I wonder if they’ll make a Rapture RPG- like Fallout 3, perhaps set in the mid-late '50s (before the first game) but with more character interaction and story and less “treating everything else you see as a target”?
Why didn’t Eleanor have you reincarnated somewhere considerably closer to where she and Sophia Lamb were? It would have been much easier for you to rescue Eleanor if you didn’t have to cover half of Rapture, gun down splicers left right and centre, and generally give Lamb a very good idea of who you are, what you’re doing, and what you’re capable of before you got there.
Anyway, just some musings from my recent re-play of a very enjoyable game… anybody got any thoughts on these, or their own Rapture-based musings they’d like to share?
not reading not reading,
allmost though my first playthough, just wanted to how brilliant the little sister level was
still not reading stlill not reading,
will comment on thread again when I finish the game,
I loved Bioshock 2 to pieces. I think I loved it even more than the first one and that was saying something.
Okay, sadly most of these answers are an exercise in handwaving rather than I think especially convincing answers but still…
Hmmmn. Maybe no-one? Maybe just before the whole thing went to cock, the city’s vending machines were filled to capacity and you’re just feasting on the last food and ammo of the dying city. And, er the splicers are too stupid and/or poor to use them. Yeah, that’s it. Except for the ones with guns. Er…
The splicers feast on the dead? Again, not really sustainable, I guess.
I think the endlessly respawning splicers are one of the hardest things to handwave away. I guess the city really is that big and they really do have tons of food. shuffles feet awkwardly
By the way, aren’t the bees just the best? I love that posh lady splicer who goes “oh my God. BEES!” The voice acting cracks me up.
This one I think actually was fair enough. He did stick her in prison and then she escaped to finally see his downfall and take over his City, triumphing utterly. In my personal experience, when people experience great triumphs, they can keep going on about it for years if the win is big enough. Sometimes, this eventually starts to look counter productive, suggesting that there’s been no similar triumphs in waaay too long. See England and the 1966 winning of the World Cup, for example. So Lamb’s constant harping on made sense. Plus, she seems to define herself in part by how she differs to Ryan so I guess he gets mentioned on that basis.
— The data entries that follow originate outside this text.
Relaxed structures from a DFT study of the bcc W(110) / 4 atomic planes of hcp Ti(0001) / hcp Ru(0001) junction

They can include metastable forms and reference structures, such as a clean host or a free molecule. Learned potentials proposed many of the starting structures, and made any amorphous part.

The stack (Ru60Ti36W50), relaxed in r2SCAN under constraints:
146
Lattice="5.275 0 0 -2.5977 13.6815 0 0 0 42" pbc="T T F"
W 3.826 0.684 6.5
W 0.929 2.052 6.5
W 3.307 3.42 6.5
W 0.41 4.789 6.5
W 2.787 6.157 6.5
W -0.11 7.525 6.5
W 2.268 8.893 6.5
W -0.63 10.261 6.5
W 1.748 11.629 6.5
W -1.149 12.997 6.5
W 0 0 8.726
W 2.378 1.368 8.726
W -0.52 2.736 8.726
W 1.858 4.104 8.726
W -1.039 5.473 8.726
W 1.339 6.841 8.726
W -1.559 8.209 8.726
W 0.819 9.577 8.726
W -2.078 10.945 8.726
W 0.3 12.313 8.726
W 3.823 0.693 10.954
W 0.921 2.06 10.957
W 3.298 3.424 10.964
W 0.406 4.79 10.964
W 2.79 6.152 10.963
W -0.102 7.518 10.961
W 2.277 8.886 10.955
W -0.625 10.254 10.952
W 1.747 11.627 10.952
W -1.149 13.003 10.954
W 0.301 12.315 13.149
W 2.358 1.368 13.177
W 4.742 2.742 13.187
W 1.847 4.107 13.198
W 4.235 5.471 13.2
W 1.349 6.835 13.193
W -1.545 8.2 13.178
W 0.838 9.574 13.167
W -2.068 10.952 13.157
W 2.666 13.679 13.159
W -0.557 10.245 15.329
W 3.75 0.702 15.353
W 0.846 2.055 15.39
W 3.246 3.418 15.413
W 0.389 4.788 15.423
W 2.809 6.16 15.418
W -0.049 7.528 15.402
W 2.347 8.895 15.377
W 1.77 11.63 15.384
W -1.178 13.004 15.393
Ti 1.929 1.045 17.623
Ti 4.491 2.558 17.65
Ti -1.313 8.378 17.629
Ti 1.237 9.85 17.572
Ti -1.377 11.356 17.576
Ti 1.746 4.018 17.668
Ti -1.037 5.47 17.663
Ti 1.456 6.93 17.664
Ti 1.823 13.251 17.654
Ti 0.813 2.399 19.931
Ti 3.311 6.904 19.945
Ti 0.637 8.455 19.919
Ti 3.286 9.946 19.884
Ti 0.802 11.53 19.855
Ti -1.73 13.114 19.898
Ti 3.467 0.968 19.961
Ti 3.422 3.905 19.961
Ti 0.7 5.402 19.965
Ti -0.965 11.527 22.109
Ti 1.664 13.01 22.124
Ti 1.645 0.898 22.18
Ti 4.308 2.43 22.201
Ti 1.636 3.912 22.189
Ti -1.018 5.458 22.205
Ti 1.607 6.983 22.184
Ti -1.048 8.474 22.173
Ti 1.615 10.021 22.157
Ti 3.451 0.901 24.449
Ti -1.818 10.043 24.435
Ti 0.742 11.491 24.449
Ti -1.908 13.092 24.436
Ti 0.737 2.352 24.476
Ti 3.342 3.981 24.47
Ti 0.811 5.468 24.462
Ti 3.365 6.924 24.468
Ti 0.71 8.551 24.45
Ru -0.139 0.9 26.627
Ru 2.407 0.897 26.582
Ru 3.883 3.112 26.596
Ru 1.222 3.277 26.598
Ru -0.22 5.459 26.592
Ru 2.511 5.466 26.632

Hopefully I 'll get to the rest of the questions later.
I’m going with the theory that you’re just finding the few things left in the machines - many machines will actually run out of an item if you buy more than 2 or 3. And the splicers have gone nuts enough that they don’t even realize the machines still have stuff in them.
She’s been on the surface for most of the past 10 years, but when she heard that girls were being kidnapped from oceanside locations, she realized it had to be Rapture, and went back. She’s scooped up as many girls as she could find when you meet here at the ticket office, and is bringing them back to the surface right then. Whether she plans to return or not to rescue more girls is unknown, but certainly you never hear from her “live” again.
It was Ryan’s greatest creation - there was no way he was ever going to leave. He was convinced up until the end that it wasn’t a failure, and could be made back into his ideal.
And Lamb does plan on leaving - once she’s turned Eleanor into the first Utopian. She’s been working on that project ever since the end of Bioshock 1.
You have to reincarnate in the Vita-chamber closest to where you died?